Sunday, 12 July 2009

Brough, St Michael

St Michael

The church of St Michael can be found about a quarter of a mile to the South East of Brough Castle. Hidden away at the bottom of a hill, and surrounded by trees this is a very tranquil and sublime church. The back of the church is the most well kept part of this building, with the grave yard here mowed and tidy....whilst the front is overgrown...this is obviously where the older graves can be found and so is little visited. However...the 16th century porch (at the rear) should not be ignored, as it hides a beautiful 12th century arched doorway (see the photos later on in this post)

The above photo shows the North face of the church, made of predominately 16th century stone work. The photo below, shows the South face of the church, made predominately of 12th century stone work (including the decorated doorway) There appears to be only one original window in the South wall, with a few pieces of 14th century stone work incorporated around the windows.

The tower dates from 1513, and incorporates a spiral stair case hidden in the North West corner. Looking at the photo above, the tiny single light window to the left of the porch, probably dates from the 12th century (although not the glass)

▶ [WHAT TO WORK ON]:
a: List every century that the supplied passage on the church of St Michael mentions by number, giving each one once.
b: According to the supplied passage, in which corner of the tower is the spiral stair case hidden?
c: Decide whether each statement agrees with the supplied passage, answering yes or no and quoting the words that settle it: (i) The church lies to the north of Brough Castle. (ii) The tower was built in the year 1513. (iii) The front of the church is better kept than the back.

▶ [STORED DATA]:
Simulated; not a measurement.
{"formula": "Ca3Sn2O7", "space_group": "Cmc2_1", "property": "Pockels effect", "method": {"name": "r²SCAN perturbation theory for χ⁽²⁾, the Raman tensors, the Born charges and the vibrations at Γ, in a clamped cell at 0 K and at low optical frequency", "program": "The DFT code, with our own scripts for combining those by Veithen, Gonze and Ghosez's formula", "known_error": "In our tests on ten bulk crystals with gaps over 1.5 eV in r²SCAN, a main entry was typically 16% from the measured one and 0.6 to 1.3 times it, but three or four times off against films of AlN and GaN, and other entries were rougher."}, "notes": ["r is in Voigt's notation, with x, y and z along a, b and c. Symmetry gives the entries that aren't listed, and all change sign in the inverted crystal.", "Each largest value is over all polarisations of the light and directions of the field. The field's sense, which isn't given, is the one that makes r positive, and its parts' signs follow that.", "A field E changes the refractive index n by −n³rE/2.", "Where a cation has a lone pair, as Pb, Bi and Sn can, r²SCAN can greatly overstate the polar distortion, as it did in PbTiO₃ and Sn₂P₂S₆.", "The values leave out spin–orbit coupling.", "The remaining notes are on the crystal's structure and ground state.", "The gap in r²SCAN is typically 20 to 30% too narrow, by our tests."], "caution": "The crystal's structure or ground state is in some doubt; see the notes after the results.", "values": {"largest_r_pm_per_V": 0.93, "largest_n3r_pm_per_V": 6.75, "largest_n3r_over_the_permittivity_along_the_field_pm_per_V": 0.49, "of_the_largest_r": {"light_polarised": "along c", "field": "along c", "electrons_part_pm_per_V": 0.11, "ions_part_pm_per_V": 0.81, "clamped_permittivity_along_the_field": 13.7, "vibrations_that_give_most": [{"frequency_cm-1": 297, "part_pm_per_V": -0.6, "kinetic_energy": "74% on O and 16% on Sn"}, {"frequency_cm-1": 293, "part_pm_per_V": 0.54, "kinetic_energy": "56% on Ca and 43% on O"}, {"frequency_cm-1": 245, "part_pm_per_V": 0.37, "kinetic_energy": "56% on O and 39% on Ca"}]}, "r_pm_per_V": {"r33": -0.93, "r42": 0.3, "r13": 0.21, "r23": -0.21, "r51": 0.17}, "electrons_parts_pm_per_V": {"r33": -0.11, "r42": 0.14, "r13": 0.04, "r23": 0.14, "r51": 0.04}, "ions_parts_pm_per_V": {"r33": -0.81, "r42": 0.16, "r13": 0.18, "r23": -0.34, "r51": 0.14}, "refractive_indices_for_light_polarised": {"along a": 1.922, "along b": 1.939, "along c": 1.938}}, "structure": {"cell": {"a": 19.661, "b": 5.561, "c": 5.72}, "sites": [["Ca", "4a", 0, 0.2362, 0], ["Ca", "8b", 0.1916, 0.2416, 0.1119], ["Sn", "8b", 0.1003, 0.2512, 0.555], ["O", "4a", 0, 0.3542, 0.5934], ["O", "8b", 0.0783, 0.0521, 0.255], ["O", "8b", 0.1212, 0.4483, 0.8524], ["O", "8b", 0.2003, 0.16, 0.5185]], "relaxed_in": "r²SCAN", "starting_structure": "a calculated one from the Materials Project"}, "ground_state": {"method": "r²SCAN", "program": "dft", "energy_above_hull_meV_per_atom": 25, "magnetic_order": "none"}, "notes_on_the_results": {"notes": ["The electrons' response keeps r²SCAN's own gap, which is about 3.5 eV on its k-mesh, though a mesh can miss the band edges. The cell is clamped, as above its acoustic resonances, so the part that a piezoelectric strain adds is left out.", "The product n³r is largest for about the same light and field as r.", "The ratio of n³r to the clamped permittivity along the field is largest for about the same light and field as r.", "The remaining notes are on the crystal's structure and ground state.", "Learned potentials relaxed some other structures of this formula and put them higher, and DFT didn't calculate them, so one may still be lower."]}, "run_times": {"this_property": ["r²SCAN DFPT Raman tensors and χ⁽²⁾ with their ground state (24 atoms, 3×3×3 k-mesh, 100-point k-mesh for the density and further k-points of its own for the field's response): 3.5 min on 16 vCPUs (Intel Xeon 6975P-C).", "r²SCAN DFPT Γ-point phonons, permittivity and Born charges with their ground state (24 atoms, 36 k-points, further k-points of its own for the field's response): 83 s on 16 vCPUs (AMD EPYC).", "Together these used 77 vCPU-minutes."]}}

▶ [YOUR RESPONSES]:
a: 12th century, 14th century, 16th century

b: The North West corner.

c:
(i) No: "about a quarter of a mile to the South East of Brough Castle"
(ii) Yes: "The tower dates from 1513"
(iii) No: "The back of the church is the most well kept part of this building"